With the passing of Veteran’s Day a few weeks ago, I continue to reflect on the dedication and sacrifice the men and women of the Armed Forces have made historically and currently. I have always been fascinated by Special Operation Forces, particularly the Navy Seals. Every time I watch Zero Dark Thirty, American Sniper, Captain Phillips, and even The Pacifier – it is like I am viewing it for the first time.
Many active and retired SEALs have entered the business marketplace with fitness products, books, videos, keynote speaking, etc. I tried to summarize three key areas from SEAL routines that ordinary folks like you and I can implement into our lives to become more successful.
- SEALs are incredibly punctual – Even though retired, Commander Jocko Willink still sets his alarm for 4:30 am every day. Not only that, he sets three alarms: “One electric, one battery, one wind up. That way, there is not excuse for not getting out of bed, especially with all that rests on that decisive moment.” (Extreme Ownership) You and I – What would happen if we got up 15-30 minutes earlier every day? Think of our increased productivity. Or possibly time to sit still and have a devotional time before things start getting crazy. Commander Willink learned from his instructor to take extensive measures never to be late. What if we treated other’s time with the same respect and value? If someone is going to be late, it won’t be us.
- SEALs push their bodies and minds to the extreme – An early part of a SEAL candidate’s training is called “Hell Week”. This week consists of six days of cold, wet, brutally difficult operational training on fewer than four hours of sleep. On average, only 25% of SEAL candidates make it through Hell Week. However, those that survive it, describe the accomplishment as “the greatest achievement of their lives.” (navyseal.com) While facing extreme exhaustion, retired Commander Mark Devine was once yelled at during a drill, “You guys are capable of at least twenty times what you think you are!” (The Way of the Navy Seal)
You and I – What negative mental barriers do we cling to and refuse to let go of? What if we approached every day with the thought, “I’m going to do one positive thing today that nobody else will?” In our families, work, churches, and communities – what can we do to push through physical and psychological challenges so we can experience “the greatest achievements of our lives?” What area in our lives do we want a major breakthrough? Where can we do five, ten, even twenty times better than we already are right now? Bottom line, are you and I willing to make extreme changes, toughen up, dig deep inside, and be uncomfortable for a while to achieve our goals?
SEALs carefully select what words they use – Realizing the word/mind/belief/action connection, a Navy Seal approaches missions with an offensive mindset, not defensive. Any “failure” during a mission, is used as a learning experience to improve themselves and a motivator to keep moving forward until the mission is finalized. Here is a small sample of the words they intentionally replace: Good vs. Great. Maybe vs. Definitely. Can’t vs. Will. Try vs. Do. Failed vs. Learned.

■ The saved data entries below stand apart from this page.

According to ML-DFT (r2SCAN), Sr4AlSi3 (strontium aluminum silicide) [Pmm2] has a heat of formation of -0.5 eV atom⁻¹.

According to ML-DFT (r2SCAN), Be on InP(110) has a γ_int of 1.6 J/m².

At the ML-r²SCAN+rVV10 level, amorphous Si65Bi22Hf9Sb4 oxide (remark: a learned potential made the glass) shows an elastic modulus (E) of 61 GPa.

According to ML-r²SCAN+rVV10, Fe(110)/SiGe(110) (remark: this method failed a lab check) has a work per unit area to separate the interface into two free surfaces of 3.6 J/m².

At the ML-DFT (r2SCAN) level, K4As2O7 [C2/m] shows an effective mass (holes) of 10 m_0.

At the ML-DFT (r2SCAN) level, Sr3AlThTaO9 [P3m1] shows a B0 of 155 GPa.

At the ML-r²SCAN with HSE06's shift level, a-Hf0.71Mg0.29O1.71 (remark: a learned potential made the glass; this method failed a lab check) shows an estimated Tauc bandgap Eg of 5.6 eV.

According to ML-DFT (r2SCAN), Al6ZnSn [C2/m] has a plasma frequency ωp of 9.4 eV.

According to ML-r²SCAN+U, ScVTcAgF10 [P-1] has an estimated E_gap of 1.2 eV.

At the ML-r²SCAN+rVV10 level, Nb5Si3(110)/InF3(10-14) (remark: this method failed a lab check) shows a work per unit area to separate the interface into two free surfaces of 2.7 J/m².

According to ML-r²SCAN+D3, a-Si0.06As0.12Sb0.16Te0.16S0.5 (remark: a learned potential made the glass) has an estimated band gap Eg excluding band-tail states of 1.6 eV.

According to ML-DFT (r2SCAN), the a-SiO2/a-HfO2 heterostructure with a ternary oxide interlayer of 75 cation% Ca and 25 cation% La (remark: a learned potential made the glass; this method failed a lab check; the HfO2 is largely crystalline) has a Vt shift of -0.83 V.

According to ML-r²SCAN+U, Si2TiVO6 [P2_1/c] (remark: without LO-TO splitting) has a highest-frequency Γ mode without LO–TO splitting of 1039 cm⁻¹.

At the ML-r²SCAN on a learned potential's paths level, Te vacancy hopping in NiSiTe [R-3m] (path: the easiest) shows a diffusion energy barrier of 1.3 eV.

According to ML-DFT (r2SCAN), the Al(N) alloy at 400 K has a grain-boundary segregation free energy ΔG_seg of -0.4 eV.

At the ML-DFT (r2SCAN) level, amorphous SiO2/HfO2 with an oxide layer of 50% Lu and 50% Ti (remark: a learned potential made the glass; this method failed a lab check; the HfO2 is largely crystalline) shows a Vt shift of -0.09 V.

- You and I – What if we consistently replaced our vocabulary with some of the above listed words? What if we approached life with an offensive, pro-active approach vs. a defensive and reactive? I remember hearing a speaker years ago encouraging the audience to replace the word “but” in our vocabulary with either the words “however” or “and”. For example: “Son, you played a great game, but you did miss several tackles.” Instead: “Son, you played a great game, and I can only see you getting better at tackling.” Try it, you’ll be amazed at the positive flow of energy that comes from just changing the way we habitually talk.